Memory Bandwidth Performance for Modern Machines
- by porgarmingduod
I'm designing a real-time system that occasionally has to duplicate a large amount of memory. The memory consists of non-tiny regions, so I expect the copying performance will be fairly close to the maximum bandwidth the relevant components (CPU, RAM, MB) can do. This led me to wonder what kind of raw memory bandwidth modern commodity machine can muster?

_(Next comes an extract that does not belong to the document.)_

["O", 0.6145, 0.3898, 0.816], ["La", 0.9204, 0.4097, 0.9416], ["O", 0.8414, 0.6592, 0.6365], ["La", 0.8356, 0.8746, 0.8494], ["O", 0.2885, 0.7665, 0.8664], ["O", 0.5703, 0.7992, 0.782], ["O", 0.4667, 0.6403, 0.6895], ["La", 0.7536, 0.0101, 0.9242], ["O", 0.3348, 0.1937, 0.9622], ["La", 0.3668, 0.1854, 0.6623], ["O", 0.6678, 0.9667, 0.8516], ["La", 0.1722, 0.2323, 0.7412], ["O", 0.9962, 0.9998, 0.962], ["O", 0.5001, 0.0301, 0.636], ["O", 0.6225, 0.1676, 0.7728], ["Si", 0.6255, 0.0875, 0.8624], ["O", 0.0893, 0.6312, 0.9154], ["La", 0.8226, 0.3231, 0.8048], ["O", 0.86, 0.7893, 0.7953], ["O", 0.9299, 0.04, 0.7359], ["Si", 0.2132, 0.4801, 0.7926], ["O", 0.1845, 0.2086, 0.6901], ["La", 0.4309, 0.6497, 0.739], ["O", 0.858, 0.5033, 0.7708], ["La", 0.7341, 0.4728, 0.8649], ["O", 0.1988, 0.6741, 0.6958], ["O", 0.3287, 0.6583, 0.6356], ["O", 0.5028, 0.5306, 0.9631], ["O", 0.0515, 0.3441, 0.7854], ["La", 0.5188, 0.225, 0.9271], ["La", 0.3202, 0.9435, 0.7379], ["La", 0.72, 0.0497, 0.7469], ["O", 0.3607, 0.6729, 0.9651], ["O", 0.1994, 0.4417, 0.7237], ["O", 0.2544, 0.5281, 0.8271], ["O", 0.0006, 0.4998, 0.6382], ["La", 0.2369, 0.4714, 0.6708], ["La", 0.6548, 0.6159, 0.6703], ["O", 0.3641, 0.1796, 0.7505], ["O", 0.8428, 0.6578, 0.9641], ["O", 0.6297, 0.5899, 0.7421], ["O", 0.7531, 0.25, 0.855], ["La", 0.6233, 0.6013, 0.7957], ["O", 0.862, 0.5515, 0.7015], ["La", 0.0329, 0.5277, 0.7338], ["La", 0.6432, 0.3654, 0.7362], ["O", 0.1523, 0.3543, 0.9642], ["La", 0.3309, 0.8209, 0.9239], ["O", 0.2296, 0.6257, 0.7759], ["O", 0.6531, 0.817, 0.9657], ["O", 0.8264, 0.1648, 0.9654], ["O", 0.8332, 0.1699, 0.6385], ["La", 0.0473, 0.7551, 0.6711], ["La", 0.4264, 0.8132, 0.8211], ["O", 0.6406, 0.6408, 0.8473], ["O", 0.9454, 0.2467, 0.9129], ["La", 0.3773, 0.4047, 0.8545], ["Si", 0.5076, 0.6768, 0.9506], ["O", 0.1505, 0.2988, 0.6348], ["O", 0.0814, 0.7847, 0.7463], ["O", 0.4678, 0.4673, 0.6368], ["O", 0.8738, 0.8319, 0.6892], ["O", 0.2281, 0.3946, 0.8887], ["O", 0.6363, 0.3299, 0.6338], ["La", 0.874, 0.7922, 0.739], ["La", 0.4189, 0.1679, 0.8009], ["O", 0.6831, 0.3367, 0.9655], ["O", 0.4916, 0.326, 0.8848], ["O", 0.3055, 0.9835, 0.6899], ["O", 0.9532, 0.52, 0.8343], ["O", 0.1689, 0.8209, 0.9638], ["La", 0.1101, 0.5215, 0.8722], ["O", 0.5772, 0.0585, 0.8973]]}, "definitions": "The barrier for holes is the channel's valence edge less the insulator's, and that for electrons is the insulator's conduction edge less the channel's. By our own rule, the glass's valence edge passes over one filled level for every 20 anions, which in oxides usually puts it 0.2 to 0.7 eV under the highest, and with nitrogen can put it further. Its conduction edge passes over up to as many empty levels that are spread over fewer than ten atoms.", "run_times": ["r²SCAN and HSE06 on the channel's crystal (8 atoms): 8 s on 16 vCPUs (Intel Xeon).", "melt, quench and vibrations of the glass with PET-MAD, 6 runs (97 atoms): 786 to 857 s each on 4 vCPUs (Intel Xeon).", "r²SCAN relaxation of the glass in the DFT code, 6 runs (97 atoms): 129 to 767 s each on 16 vCPUs (AMD EPYC, Intel Xeon).", "levels of the glass in the DFT code, once with HSE06 and twice with dielectric-dependent PBE0, 6 runs (97 atoms): 252 to 488 s each on 16 vCPUs (AMD EPYC, Intel Xeon).", "melt and quench of the insulator on the channel with PET-MAD, 10 runs (264 atoms): 688 to 2,814 s each on 16 vCPUs (AMD EPYC, Intel Xeon).", "r²SCAN relaxation of the stack in the DFT code, 10 runs (360 atoms): 209 to 677 s each on 16 vCPUs (Intel Xeon)."]}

My aging Core2Duo gives me 1.5 GB/s if I use 1 thread to memcpy() (and understandably less if I memcpy() with both cores simultaneously.) While 1.5 GB is a fair amount of data, the real-time application I'm working on will have have something like 1/50th of a second, which means 30 MB. Basically, almost nothing. And perhaps worst of all, as I add multiple cores, I can process a lot more data without any increased performance for the needed duplication step.
But a low-end Core2Due isn't exactly hot stuff these days. Are there any sites with information, such as actual benchmarks, on raw memory bandwidth on current and near-future hardware?
Furthermore, for duplicating large amounts of data in memory, are there any shortcuts, or is memcpy() as good as it will get?
Given a bunch of cores with nothing to do but duplicate as much memory as possible in a short amount of time, what's the best I can do?